106. Letter From Secretary of Agriculture Freeman to the Under Secretary of State (Bowles)0

Dear Chet: Pursuant to our conversation of yesterday morning at the Cabinet meeting,1 the enclosed are forwarded for your perusal as you review the whole matter of the new economic aid agency this weekend.2 I believe they are self-explanatory.

Two points really are made. First, that food and agriculture are fundamental to any economic aid program for any developing country. This includes the food, as such, as an element of nutrition and capital investment, and also the matter of technical agricultural development and assistance. Second, the whole matter of how an aid agency should operate is vital we think, and the report of the Labouisse Committee, in my judgment, is very seriously lacking in a number of respects.3 I believe it very important that responsibility be centralized but that operations be specifically delegated to operating agencies.
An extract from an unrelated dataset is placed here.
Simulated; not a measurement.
{"formula": "Pb2NiUS5", "space_group": "Cmc2_1", "property": "magnetic ground state among collinear orders", "method": {"name": "r²SCAN", "program": "dft", "known_error": "On compounds of Ce, Yb and the actinides in our tests, it told rightly whether a magnet has a net moment or is an antiferromagnet in 29 of 41, and gave moments to 30 of 43 that have no magnetic order. Its competing phases and elements may have used any of our builds. Put on one zero, their energies agreed within 0.13 meV per atom in nine of ten, but about one magnetic run in fifty ended in another state."}, "notes": ["The moments are spins alone, and a site's is that within a sphere whose radius is about 0.4 of its atom's shortest bond.", "A label such as S1 counts that element's sites, in the structure's order.", "The values with spin–orbit coupling rest on a further run, with no atom moved and the spins started along c. All the others leave it out. A small change in an actinide's spin doesn't show that the coupling matters little.", "The polarisation is averaged over about 0.1 eV, and is negative since it favours the spin of the negative moments.", "A partly filled 5f shell has several states in r²SCAN, and a calculation can end in one that is up to 0.1 eV per atom above the lowest, with another gap and another ranking of the magnetic orders.", "The moments on uranium are the spins alone, without the orbital moment, which opposes the spin and is usually as large or larger. The real moments on uranium, and their order, may be quite different, or they may vanish.", "Without a U, r²SCAN can turn an insulating sulfide or selenide with moments into a metal, as r²SCAN did GaV₄S₈ in our tests, though most such metals had no gap in HSE06 either.", "r²SCAN can give a metal moments that are too large, or that the real one lacks, and can choose the wrong order."], "caution": "Some of these results are doubtful; see the notes after them.", "structure": {"cell": {"a": 4.031, "b": 17.033, "c": 12.351}, "sites": [["Pb", "4a", 0, 0.0986, 0], ["Pb", "4a", 0, 0.113, 0.3419], ["Ni", "4a", 0, 0.4377, 0.2239], ["U", "4a", 0, 0.1983, 0.6451], ["S", "4a", 0, 0.0419, 0.6424], ["S", "4a", 0, 0.2937, 0.0022], ["S", "4a", 0, 0.3103, 0.2861], ["S", "4a", 0, 0.3542, 0.6611], ["S", "4a", 0, 0.5013, 0.8871]], "relaxed_in": "r²SCAN", "starting_structure": "a calculated one from the Alexandria database"}, "values": {"magnetic_order": "ferrimagnetic", "kind_of_order_is_decided_in_this_method": false, "net_moment_μB_per_formula_unit": 0.0, "site_moments_μB": {"Ni": 1.17, "U": -1.6, "S1": 0.11, "S2": 0.08, "S3": 0.1, "S4": 0.05, "S5": 0.09}, "spin_polarisation_at_fermi_level_percent": -100, "whole_band_gap_of_the_insulating_spin_eV": 1.52, "with_spin_orbit": {"sizes_of_spin_moments_μB": {"Ni": 1.14, "U": 1.43}, "net_spin_moment_μB_per_formula_unit": 0.11}, "without_it_on_the_same_k_points": {"sizes_of_spin_moments_μB": {"Ni": 1.17, "U": 1.6}, "net_spin_moment_μB_per_formula_unit": 0.0}, "list_of_orders": [{"order": "spins opposed in all of the Ni–U pairs at 3.30 Å, none at 6.14 Å and all of the Ni–Ni pairs at 6.52 Å", "energy_meV_per_magnetic_atom": -8.3}, {"order": "spins opposed in all of the Ni–U pairs at 3.30 Å, none at 6.14 Å and none of the Ni–Ni pairs at 6.52 Å", "energy_meV_per_magnetic_atom": -5.6}, {"order": "spins opposed in all of the Ni–U pairs at 3.30 Å, all at 6.14 Å and all of the Ni–Ni pairs at 6.52 Å", "energy_meV_per_magnetic_atom": -4.9}, {"order": "the ground state's order (spins opposed in all of the Ni–U pairs at 3.30 Å, all at 6.14 Å and none of the Ni–Ni pairs at 6.52 Å)", "energy_meV_per_magnetic_atom": -4.9}, {"order": "parallel spins", "energy_meV_per_magnetic_atom": 0}]}, "ground_state": {"method": "r²SCAN", "program": "dft", "energy_above_hull_meV_per_atom": 46}, "notes_on_the_results": {"notes": ["By their coarse meshes of k-points, the list's energies can be several meV off.", "The magnetic order is undecided, since the lowest states are too close to rank with confidence. One of them has a net moment of 1.6 μB per formula unit, and the values are for another. Spins are opposed in all of the Ni–U pairs at 3.22 Å and in none of the Ni–Ni pairs at 4.03 Å.", "This is the lowest state found from 15 collinear starts. The list's distances and energies, per Ni or U atom, are from rougher runs with fewer k-points, on the structure relaxed from parallel spins. With the two compared states relaxed and with the full k-points, this state lies 10.2 meV per Ni or U atom below parallel spins. The order that is lowest in the list was relaxed too, and ended clearly higher. The list leaves out further states, from −4.6 up.", "It is a half-metal, with its gap in the spin of the positive moments. r²SCAN puts the filled 5f levels of uranium too high and the empty ones too low, which can close a gap, and then makes its magnetic order and spin polarisation unreliable."]}}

On the surface, these may seem like conflicting principles, but in practice they need not be, and if a program is properly administered it can combine the centralization of responsibility necessary to resolve operating conflicts in the field with the effective operation that will flow from getting the best personnel, together with the resources of the operating department, behind a specific program which has been delegated to that operating department.

A third phase of all of this, of course, is the paramilitary and developing extra government organizations, to wit: cooperatives, trade unions, etc. Here I think we again find our greatest opportunity in agriculture and through cooperatives, and it’s an area in which I have special interest, having spent a bit of time in some of these nations during World War II.

All in all, I’m deeply concerned about this and I desperately hope that no final decision is made until it has been carefully reviewed for a mistake with the resulting conflicting jurisdictions, and competition between agencies I think will be very serious. Our resources are limited and we ought to use them to the best advantage and move in close coordination [Page 239] and harmony in the same direction. Anyway, do look this over, and I hope you will give me a ring sometime early next week.

Sincerely yours,

Orville
  1. Source: Washington National Records Center, RG 286, AID Administrator Files: FRC 65 A 481, Agriculture, FY 1962. No classification marking.
  2. No record of this conversation has been found.
  3. The enclosures are not attached nor further identified, but Bowles in his reply (Document 110) identified one as a May 5 memorandum from Freeman to the President. For text, see the Supplement.
  4. Regarding the Labouisse report, see Document 103.